Of course, in the moment when I sprinted from the door to the car, the rain came down in sheets . . . and I could hear Kate howling with laughter. She met me at the back door to the garage with towels and said, “Now you've
got
to take off your pants, because you can't drive for two hours in them.”
I sheepishly explained that this was the only pair of pants I had brought up for the weekend. Kate kindly said that would be no problem. She sent Phyllis on a mission to find a dry pair. “Go to Dick,” she said. “Or go to my closet. And if you can't find anything there, bring him one of your dresses.”
“I'm not driving into New York wearing one of Phyllis's dresses,” I said.
“Oh, you might have to,” she said, delighting herself. “And there's nothing wrong with that. Phyllis has some lovely things, don't you, dear?”
“Oh yes,” said Phyllis, perfectly oblivious to the fact that Kate was now pulling our legs. “But I don't think he'd fit into any of my things. Too tall.”
“Phyllis,” I begged, “would you please try to find me a pair of pants?”

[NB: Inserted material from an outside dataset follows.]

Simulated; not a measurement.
{"formula": "In2CrSbO8", "space_group": "Cmmm", "property": "band gap", "method": {"name": "HSE06, without phonons or spin–orbit coupling, but for the values that name the coupling", "program": "dft", "known_error": "In our tests on 44 magnetic insulators of 3d metals, HSE06 missed the measured gap, mostly an edge of absorption, by 0.7 eV on average, and was usually too wide."}, "notes": ["Whether the gap is direct is judged in the zone of the magnetic cell, which is twice as large as the crystal's primitive cell and folds its bands.", "HSE06 can hold up moments and open a false gap in a compound that is really a metal, as many with one d electron or a mixed valence are.", "That is with the moments along c, and is only an estimate, since a magnet's band edges may be other states in the two methods.", "The remaining notes are on the crystal's structure and ground state.", "r²SCAN+U can choose the wrong magnetic order, or give one to a crystal that really has none."], "caution": "The crystal's structure or ground state is in some doubt; see the notes after the results.", "structure": {"cell": {"a": 6.588, "b": 6.792, "c": 6.256}, "sites": [["In", "4k", 0, 0, 0.2456], ["Cr", "2b", 0.5, 0, 0], ["Sb", "2c", 0.5, 0, 0.5], ["O", "4g", 0.229, 0, 0], ["O", "4h", 0.2069, 0, 0.5], ["O", "8n", 0, 0.3187, 0.2413]], "relaxed_in": "r²SCAN+U (U = 1 eV on Cr)", "starting_structure": "a calculated one from the Alexandria database"}, "values": {"band_gap_eV": 1.64, "gap_type": "indirect", "least_direct_gap_eV": 1.97, "band_gap_with_spin_orbit_eV": 1.64, "sizes_of_the_largest_moments_within_atomic_spheres_μB": {"Cr": 1.05, "O": 0.12}}, "ground_state": {"method": "r²SCAN+U", "program": "dft", "energy_above_hull_meV_per_atom": 103, "band_gap_eV": 0.52, "band_gap_with_spin_orbit_eV": 0.52, "magnetic_order": "antiferromagnetic", "kind_of_order_is_decided_in_this_method": false}, "notes_on_the_results": {"notes": ["Spin–orbit coupling doesn't change the gap in r²SCAN+U on this structure, and so is taken not to change HSE06's.", "The remaining notes are on the crystal's structure and ground state.", "The magnetic order is undecided, since the lowest states are too close to rank with confidence.", "The gap depends on the order: in r²SCAN+U and on the same k-points, another state, with a net moment of 1.0 μB per formula unit, has a gap that is 0.26 eV narrower."]}, "run_times": {"this_property": ["HSE06 single point with band energies (24 atoms, 30 k-points, bands at 7 k-points, spin-polarised): 82 s on 16 vCPUs (AMD EPYC)."]}}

“You know,” Kate began to reminisce, “the first time Spence came up here, we had exactly the same situation, and he made a run for his car.”
“And?” I asked.
“And I don't
think
he had to put on a dress.”
Phyllis returned with a pair of faded yellow sweatpants that belonged to Dick, far more conservative than anything I imagined Dick owning, which I gratefully accepted. As I started to go upstairs to change, Kate said, “Oh Christ, just take off your pants right here.” Before I could even protest, she assured me, “Dad used to walk around the house without any clothes at all!”
“But he was your fa—” I started to sputter, when I suddenly realized that was even worse. When in Rome, I figured . . . and so I turned my back to my hostess and changed pants. “And you should probably change your shirt,” she added. I didn't even argue, pulling a dry one from my bag.